The nftable is a successor to iptables and has an improved syntax. In this write-up we will see how to load balance two WAN connections using Linux machine (consider Raspberry Pi). Note that the Load balance in this article is for the Client and not server load balancing. Though the example mentioned here is using two WAN connections, it could very well be extended to any number of connections.

The key idea

We will use the dynamic marking of the packets to select the best outgoing route, and subsequently the connection track module will use the same route till the connection is ended.

Keywords

mark is an arbitrary number that resides only inside the kernel packet path, it never enters from outside nor it goes out in the packet flow

mark is per packet, and for all the packets belong to same flow if the same mark it has used then the mark has to be stored using connection track

In nftables the tables and chains can have any name, which is not the case of iptables. How an arbitrary name is used for association with its action is using the keyword ‘type’. For example:

table ip my_nat {
chain my_filter {
type filter hook prerouting priority -150; policy accept;
}
}

Prerequisites

A working Linux system with three interfaces, one for local network and two for WAN network. The interface can even be WiFi, however the configuration of the interface is not mentioned here, it’s simply three interfaces have to have IP assigned. Since LAN side interface is going to serve connections, probably its best to have fixed non routable IP address and DHCP server is running for the clients to connect it.

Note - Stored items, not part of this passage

DFT results

r²SCAN run on Li5PS4Cl2 (Amm2), +0.5% biaxial strain in the (001) plane finished: strain along the (001) plane normal = -0.371 %
r2SCAN+rVV10 run on MgCdPb2O4 (I4mm), +1.6% biaxial strain in the (001) plane finished: strain along the (001) plane normal = -1.792 %
PBE run on IrAl₂ (P4/mmm, No. 123), +1% biaxial strain parallel to (001) finished: strain along the (001) plane normal = -0.394 %
PBEsol run on MnFeNi₆ (P4/mmm, No. 123), -0.5% biaxial strain parallel to (001) finished: strain along the (001) plane normal = 0.551 %
rev-vdW-DF2 run on CuSn₅O₆ (P4mm, No. 99), +2.4% biaxial strain parallel to (001) finished: strain along the (001) plane normal = -2.308 %
PBE run on Co4Hf4Ge7 (I4/mmm), +0.5% biaxial strain in the (001) plane finished: strain along the (001) plane normal = -0.257 %
PBEsol run on IrO2 (P42/mnm), -1.5% biaxial strain in the (001) plane finished: strain along the (001) plane normal = 0.988 %
PBEsol run on Zr₂N (P4₂/mnm, No. 136), -1.5% biaxial strain parallel to (001) finished: strain along the (001) plane normal = 0.896 %
LDA run on CCOC (Ca₂CuO₂Cl₂) (I4/mmm, No. 139), +1% biaxial strain parallel to (001) (remark: doubtful) finished: strain along the (001) plane normal = -0.945 %
PBEsol run on Ag₅InSnSb (Pmm2, No. 25), -3% biaxial strain parallel to (001) finished: strain along the (001) plane normal = 6.469 %
PBE run on tetragonal monostrontium ruthenate (I4/mcm, No. 140), +2.4% biaxial strain parallel to (001) finished: strain along the (001) plane normal = -1.811 %
PBEsol run on MnFeNi (I4mm, No. 107), +0.75% biaxial strain parallel to (001) finished: strain along the (001) plane normal = -3.048 %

DFT results

With r²SCAN, we obtain for a Cu atom occupying an Al lattice site (site 2 of 2) in monoclinic SrAl₄O₇ (strontium dialuminate) [C2/c] (sublattice concentration 1/16) a substitution energy of 8.1 eV.

Calculations on MgHgZn2Te2Se2 [P1] with PET-MAD-S 1.6+D3(BJ) (machine-learned potential) yield a shear modulus (Hill average) of 20.21 GPa, a Young's modulus (Hill average) of 53.32 GPa, a highest zone-centre vibration of the computed cell of 290.6 cm⁻¹, an energy of mixing from MgHgZn2Te4 and MgHgZn2Se4 in the I-4 structure of 9.437 meV/atom, a Poisson's ratio (Hill average) of 0.319 and a longitudinal speed of sound in a polycrystal of 3.628 km/s.

With AM05, we obtain for Sr2Ru3O8 [C2/m] a net moment of 0.1 μB/atom.

With r²SCAN+rVV10, we obtain for CoSBr [C2/m] a lattice constant a of 12.92 Å, a lattice constant b of 3.330 Å, a lattice constant c of 5.982 Å, a density of 4.911 g/cm³, a mean distance to the nearest neighbour of 2.281 Å and a β of the conventional cell of 116.1 °.

With GGA-PBEsol, we obtain for monoclinic ordered Al₁.₅Ga₂.₅C₃ [Pm] (remark: doubtful: two programs disagree under PBEsol) a volume of 12 Å³/atom.

With MACE-MPA-0 (machine-learned potential), we obtain for trigonal BaFeTeO₆ [P312] (remark: without LO-TO splitting) a top optical phonon of 607 cm-1.

With r²SCAN, we obtain for a neutral Al vacancy (4-fold site) in hexagonal ScNi₂Al₃ [P6₃/mmc] (48-atom supercell, referenced to the pure elements) a defect formation energy of 1.9 eV.

With r²SCAN+D3(BJ)-ATM, we obtain for the (100) face of orthorhombic ScIn₃GaN₅ [Imm2] (t_film = 3.4 Å) (remark: doubtful: the cells may differ in a second way, such as a distortion that only some of them made, so their differences needn't come from the stated change) an electron affinity of 3.7 eV.

Calculations on the (10-10) face of trigonal LaVN₂ [P3₁21] (t_film = 16.0 Å) with HSE yield a net moment of 0.3 μB/atom.

With HSE, we obtain for orthorhombic Ti₂Sn [Cmcm] a density of states within about 0.2 eV of the Fermi level of 0.804 states/eV per atom.

Calculations on an Al atom occupying a Ga lattice site in pyroxene-type BiGaO₃ (Al doping level: 25%) with HSE yield a lattice constant a of 5.417 Å, a lattice constant b of 5.099 Å, a lattice constant c of 10.04 Å, a mean distance from the doped site to its 4 nearest neighbours of 1.786 Å and a change in volume per atom of -1.143 %.

Calculations on a Hg atom occupying a Ga lattice site (site 2 of 3) in monoclinic ScFe₆Ga₆ [C2/m] (sublattice concentration 1/12) with GGA-PBEsol (remark: doubtful: it relaxed to a cell whose proportions differ from the given one's by over 8%) yield a density of states within about 0.4 eV of the Fermi level of 0.554 states/eV per atom, a spin polarisation near the Fermi level of -23.20 %, a net spin moment of the cell of 21.58 μB and a largest spin moment on one atom of 1.971 μB.

Calculations on a Sn atom occupying an In lattice site (site 1 of 4) in monoclinic In₄GaAlSb₆ [C2] (sublattice concentration 1/12) with HISS yield a density of states within about 0.4 eV of the Fermi level of 0.342 states/eV per atom.

Calculations on a neutral K vacancy (site 1 of 2) in monoclinic K₂PbHfSe₄ [P2/m] (32-atom supercell, referenced to the pure elements) with r²SCAN+rVV10 yield a defect formation energy of 2.6 eV.

Calculations on monoclinic AgSbSe₃ [C2/m] with GGA-PBEsol yield an elastic Debye temperature of 146.9 K.

With r²SCAN, we obtain for the (100) face of orthorhombic CoNi₅ [Cmmm] (t_film = 10.4 Å) a net moment of 0.9 μB/atom.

Simulation summary

We ran rev-vdW-DF2 on the reaction Co(CO)3(NO)* → Co(CO)3* + NO* on Co(0001) (remark: it probably has a faster way to split) and found that its Co-O bond length in the transition state (breaking bond) is 2.68 angstrom, its abs(ν$_{imag}$) at the TS, rigid slab is 62 cm⁻¹, its net Bader charge of the adsorbate at the transition state is -1.48 e and its ZPE correction to the forward barrier is -0.01 eV.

With r2SCAN+rVV10, we obtain for tetragonal NdSF(001) grown on cubic CdSe(100) a work of separation of 0.31 J/m², a shortest distance across of 2.77 Å and an interface dipole of -0.46 eV.
With r2SCAN+rVV10, we obtain for P4/mmm MnPd(110) on Im-3m Mo(110) a work of separation of 3.92 J/m², a shortest distance across of 2.60 Å and a contact potential of -0.35 eV.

Computed values

Within DFT (r2SCAN), Ba4 O12 Ru3 Sn1 (space group R-3m, #166) is found to have a density of 6.91 g/cm³, an energy relative to competing phases of 15 meV per atom and a cohesive energy Ec of 5.35 eV atom⁻¹.
zinc-blende mercury(II) selenide was studied in r2SCAN+rVV10, where its density equals 8.00 g/cm³, its energy relative to competing phases equals 24 meV per atom, its cohesive energy Ec equals 1.93 eV atom⁻¹ and its N(EF) equals 0.01 per eV per atom. As measured, it has a density of 8.239 g/cm³ (tiemannite, calculated from X-ray cell) and a cohesive energy of 1.82 eV per atom (298 K).
Within r2SCANh, LiBa16Cu15O24 (space group Cm) (no spin) is found to have a density of 5.00 g/cm³.
Within DFT (r2SCAN), In6 Ni3 Pb1 (space group Pmmn, #59) is found to have a density of 8.87 g/cm³, an energy relative to competing phases of 84 meV per atom, a cohesive energy Ec of 3.21 eV atom⁻¹ and a N(EF) of 0.40 per eV per atom.
Within DFT (r2SCAN), HfTiN (space group Cmmm) is found to have a density of 9.64 g/cm³, an energy relative to competing phases of 19 meV per atom, a cohesive energy Ec of 6.67 eV atom⁻¹ and a N(EF) of 0.42 per eV per atom.
Within DFT-PBEsol, Hf4 N3 (space group R3m, #160) is found to have a density of 13.80 g/cm³, an energy relative to competing phases of 43 meV per atom and a N(EF) of 0.57 per eV per atom.
Within DFT (r2SCAN), EuTiAs2 (space group R-3m) is found to have a density of 6.65 g/cm³, an energy relative to competing phases of -28 meV per atom, a cohesive energy Ec of 4.39 eV atom⁻¹ and a N(EF) of 0.45 per eV per atom.
gallium antimonate (space group Cmmm, #65) was studied in DFT (r2SCAN), where its density equals 6.56 g/cm³, its energy relative to competing phases equals -99 meV per atom and its cohesive energy Ec equals 4.59 eV atom⁻¹. When GaSbO4 (tetragonal, P42/mnm) is measured, the density is 6.54 g/cm³ (powder, experimental density).
Within DFT (r2SCAN), Cu8 Pd1 Sc3 (space group R-3m, #166) is found to have a density of 7.17 g/cm³, an energy relative to competing phases of 57 meV per atom, a cohesive energy Ec of 4.21 eV atom⁻¹ and a N(EF) of 0.66 per eV per atom.
Li1 S2 Sc1 (space group R-3m, #166) was studied in DFT (r2SCAN), where its density equals 2.69 g/cm³, its energy relative to competing phases equals -85 meV per atom and its cohesive energy Ec equals 4.89 eV atom⁻¹.
hexagonal antiperovskite Ba3SbN (space group P6_3/mmc, #194) was studied in r2SCAN+rVV10, where its density equals 5.59 g/cm³, its energy relative to competing phases equals -138 meV per atom and its cohesive energy Ec equals 3.99 eV atom⁻¹.
Within r2SCAN+rVV10, germanium disulphide (space group P4_2/nmc, #137) is found to have a density of 3.42 g/cm³, an energy relative to competing phases of 26 meV per atom and a cohesive energy Ec of 3.78 eV atom⁻¹. Experiment gives GeS2 (orthorhombic, Fdd2) a density of 2.94 g/cm³ (single crystal). Experiment gives GeS2 (phase not stated) a cohesive energy of 3.63 eV per atom (heats of formation).
Cu10 Hf7 (space group Cmce, #64) was studied in DFT (r2SCAN), where its density equals 11.77 g/cm³, its energy relative to competing phases equals -25 meV per atom, its cohesive energy Ec equals 5.10 eV atom⁻¹ and its N(EF) equals 0.57 per eV per atom.
Within DFT (r2SCAN), Cr11 Ru4 (space group P4_2/mnm, #136) is found to have a density of 8.53 g/cm³, an energy relative to competing phases of 263 meV per atom, a cohesive energy Ec of 3.97 eV atom⁻¹ and a N(EF) of 0.89 per eV per atom.
Within DFT (r2SCAN), Ru16Si15Te (space group Fm-3m) is found to have a density of 8.83 g/cm³, a cohesive energy Ec of 5.93 eV atom⁻¹ and a N(EF) of 0.162 per eV per atom.
S1 Si1 Y2 (space group Cmcm, #63) was studied in DFT (r2SCAN), where its density equals 4.59 g/cm³, its energy relative to competing phases equals 50 meV per atom, its cohesive energy Ec equals 5.55 eV atom⁻¹ and its N(EF) equals 0.42 per eV per atom.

Install nftables, e.g sudo apt install nftables

Clean your existing iptables rules for all tables, e.g sudo iptables -F -t filter, sudo iptables -F -t nat, sudo iptables -F -t mangle

The three interfaces for the example are

eth1 — WAN connection 1, IP 192.168.0.109 default gw 192.168.0.1eth2 — WAN connection 2, IP 192.168.29.2 default gw 192.168.29.1eth0 — LAN connection, IP 172.17.0.1

The goal is to make optimal routing by dynamically choosing eth1 or eth2 per every new connection.

Deployment view

Setting up /etc/nftables.conf

nftable service will be using the file /etc/nftables.conf, which is were we will place our rules for policy based routing.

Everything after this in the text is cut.